On Monday 12th of July all Planet 4 sites went down due to an unusual traffic load. 

Forensic:

Ingress controller (Traefik) was not set to scale 

Strengthen protection against automated queries in Cloudflare (set by Loïc)

Longer term action to be taken to prevent it to happen again :

  • Process to switch from Traefik to Nginx as ingress controller is already planned
    • this is pending some action on planification 
  • Set auto scaling on ingress controller

Post Incident Actions – Sprint 87

Incident description

P4 went down due to an unusual traffic load. 

Ingress Control process (Traefik) runs out of memory due to load.
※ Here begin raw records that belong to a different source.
Relaxed surfaces of HgTeK2 (P4/mmm)

Miller indices refer to the conventional cell with roughly a = 5.8 Å, c = 12.5 Å. A slab's termination, or an adsorbate's site, needn't be the most stable one. Unless it was free, the lattice is the bulk crystal's, which may come from another functional.

A (001) slab (3 Hg, 6 K and 3 Te atoms), relaxed in r2SCAN:
12
Lattice="5.8131 0 0 0 5.8131 0 0 0 28.2721" pbc="T T F"
Hg 1.14 2.741 8.196
K 3.028 5.621 8.196
Te 0.084 0.196 10.034
K 0.049 3.118 11.993
K 2.982 0.246 12.143
Hg 0.087 0.219 14.15
Te 2.951 3.144 14.151
K 0.042 3.137 16.159
K 2.992 0.226 16.309
Te 0.1 0.246 18.269
Hg 3.362 1.305 20.107
K 0.484 3.19 20.104

A (001) slab (3 Hg, 6 K and 3 Te atoms), relaxed in r2SCAN with the first 4 atoms held:
12
Lattice="5.8131 0 0 0 5.8131 0 0 0 26.1677" pbc="T T F"
K 2.907 0 12.077
K 0 2.907 12.077
Hg 0 0 14.136
Te 2.907 2.907 14.136
K 2.907 0 7.947
K 0 2.907 7.947
Te 0 0 9.729
Hg 2.907 2.907 10.042
K 2.907 0 16.278
K 0 2.907 16.278
Te 0 0 17.875
Hg 2.907 2.907 18.396

A (102) slab (18 Hg, 36 K and 18 Te atoms), relaxed in r2SCAN with the first 28 atoms held:
72
Lattice="11.6263 0 0 0 17.2269 0 0 0 28.4289" pbc="T T F"
K 2.907 4.69 12.07
K 8.72 4.69 12.07
Hg 0 13.304 12.07
Hg 5.813 13.304 12.07
Hg 2.907 1.176 12.794
Hg 8.72 1.176 12.794
K 0 9.823 12.825
K 5.813 9.823 12.825
K 2.907 14.823 13.459
K 8.72 14.823 13.459
Te 0 6.374 13.61
Te 5.813 6.374 13.61
K 0 2.729 14.214
K 5.813 2.729 14.214
Te 2.907 11.342 14.214
Te 8.72 11.342 14.214
Te 0 16.31 14.819
Te 5.813 16.31 14.819
K 2.907 7.861 14.97
K 8.72 7.861 14.97
Hg 2.907 4.281 15.635
Hg 8.72 4.281 15.635
K 0 12.861 15.604
K 5.813 12.861 15.604
K 2.907 0.767 16.359
K 8.72 0.767 16.359
Hg 0 9.38 16.359
Hg 5.813 9.38 16.359
Hg 0.094 17.219 7.732
K 2.877 9.078 7.766
Hg 8.612 5.118 8.46
K 0.027 13.72 8.565
K 5.839 13.725 8.595
Hg 2.327 5.109 8.65
K 3.09 1.502 9.05
K 8.747 1.542 9.065
Te 5.715 10.183 9.326
Te 0.12 10.254 9.349
Te 2.924 15.346 9.898
Te 8.762 15.323 9.91
Hg 8.384 8.275 9.968
K 5.614 6.438 10.073
K 11.407 6.802 10.149
Te 0.15 3.106 10.223
Te 5.884 2.953 10.521
K 8.748 11.723 10.583
K 2.916 11.867 10.734
Hg 2.836 8.249 11.194
K 0.029 16.844 11.314
K 5.844 16.774 11.305
K 5.842 5.84 17.115
K 0.031 5.91 17.124
Hg 8.649 14.435 17.235
K 8.729 10.818 17.695
K 2.935 10.961 17.846
Te 0.071 2.504 17.908
Te 5.963 2.351 18.205
K 5.594 15.882 18.28
K 11.427 16.246 18.356
Te 8.738 7.338 18.531
Te 2.949 7.361 18.519
Hg 2.57 14.41 18.461
Te 5.933 12.43 19.079
Te 11.529 12.501 19.102
K 2.934 3.915 19.364
K 8.903 3.955 19.379
Hg 8.14 0.348 19.778
K 0.026 8.959 19.834
K 5.84 8.964 19.864
Hg 2.799 0.34 19.969
Hg 5.908 5.465 20.697
K 8.69 13.606 20.663

A (101) slab (12 Hg, 24 K and 12 Te atoms), relaxed in r2SCAN with the first 20 atoms held:
48
Lattice="11.6263 0 0 0 13.9782 0 0 0 26.1332" pbc="T T F"
K 0 12.224 11.279
K 5.813 12.224 11.279
Te 0 5.438 11.372
Te 5.813 5.438 11.372
Hg 2.907 0.24 12.191
Hg 8.72 0.24 12.191
K 2.907 7.271 12.21
K 8.72 7.271 12.21
K 0 2.154 13.067
K 5.813 2.154 13.067
Hg 0 9.143 13.067
Hg 5.813 9.143 13.067
Hg 2.907 4.068 13.942
Hg 8.72 4.068 13.942
K 2.907 11.015 13.923
K 8.72 11.015 13.923
Te 0 12.848 14.761
Te 5.813 12.848 14.761
K 0 6.062 14.854
K 5.813 6.062 14.854
Hg 0 11.654 7.708
K 0 4.225 8.227
K 2.981 13.388 8.579
K 8.646 13.388 8.579
Hg 2.886 6.505 8.805
Hg 8.74 6.505 8.805
Te 0 1.121 9.409
Te 5.813 1.095 9.585
K 5.813 8.537 9.56
K 0 8.589 9.569
K 3.229 3.289 10.311
K 8.397 3.289 10.311
Te 2.908 10.334 10.382
Te 8.718 10.334 10.382
K 2.584 1.019 15.822
K 9.042 1.019 15.822
Te 2.905 7.952 15.752
Te 8.721 7.952 15.752
Te 0 3.213 16.548
K 0 9.749 16.573
K 5.813 9.697 16.564
Te 5.813 3.187 16.724
Hg 2.927 11.782 17.328
Hg 8.699 11.782 17.328
K 2.832 4.899 17.554
K 8.794 4.899 17.554
K 5.813 0.083 17.906
Hg 5.813 6.633 18.425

Expected behavior when fixed

P4 up and running. 

Traffic load back to normal. 


SLO

Not currently applicable for this incident


Communication 

Audience : IT-Announcement, web-folks

Last communication : 12 July 2021 – 12:40 UTC

Issue resolved


Minutes

12 July 2021 – 9:20 am UTC

Communication : Currently experiencing problems with our P4 cluster, we are working to resolve this issue ASAP. This affects all our P4 sites. We are upping resources now to our Traefik deployment to sort this out.

12 July 2021 – 9:30 UTC 

Action :  upped the pods running the traefik service from 3 to 5, will change the max RAM per pod to 1GB from 512mb and continue to monitor the problem.

12 July 2021 – 12:40 UTC

Communication : P4 is back up. 

It was down from 11:00 to11:08 for a total of 8 minutes. 

We upped the pods running the traefik service from 3 to 5, will change the max RAM per pod to 1GB from 512mb and continue to monitor the problem.

We received unusually high traffic. We have scaled resources to cope but still have a large number of requests and are looking at mitigation.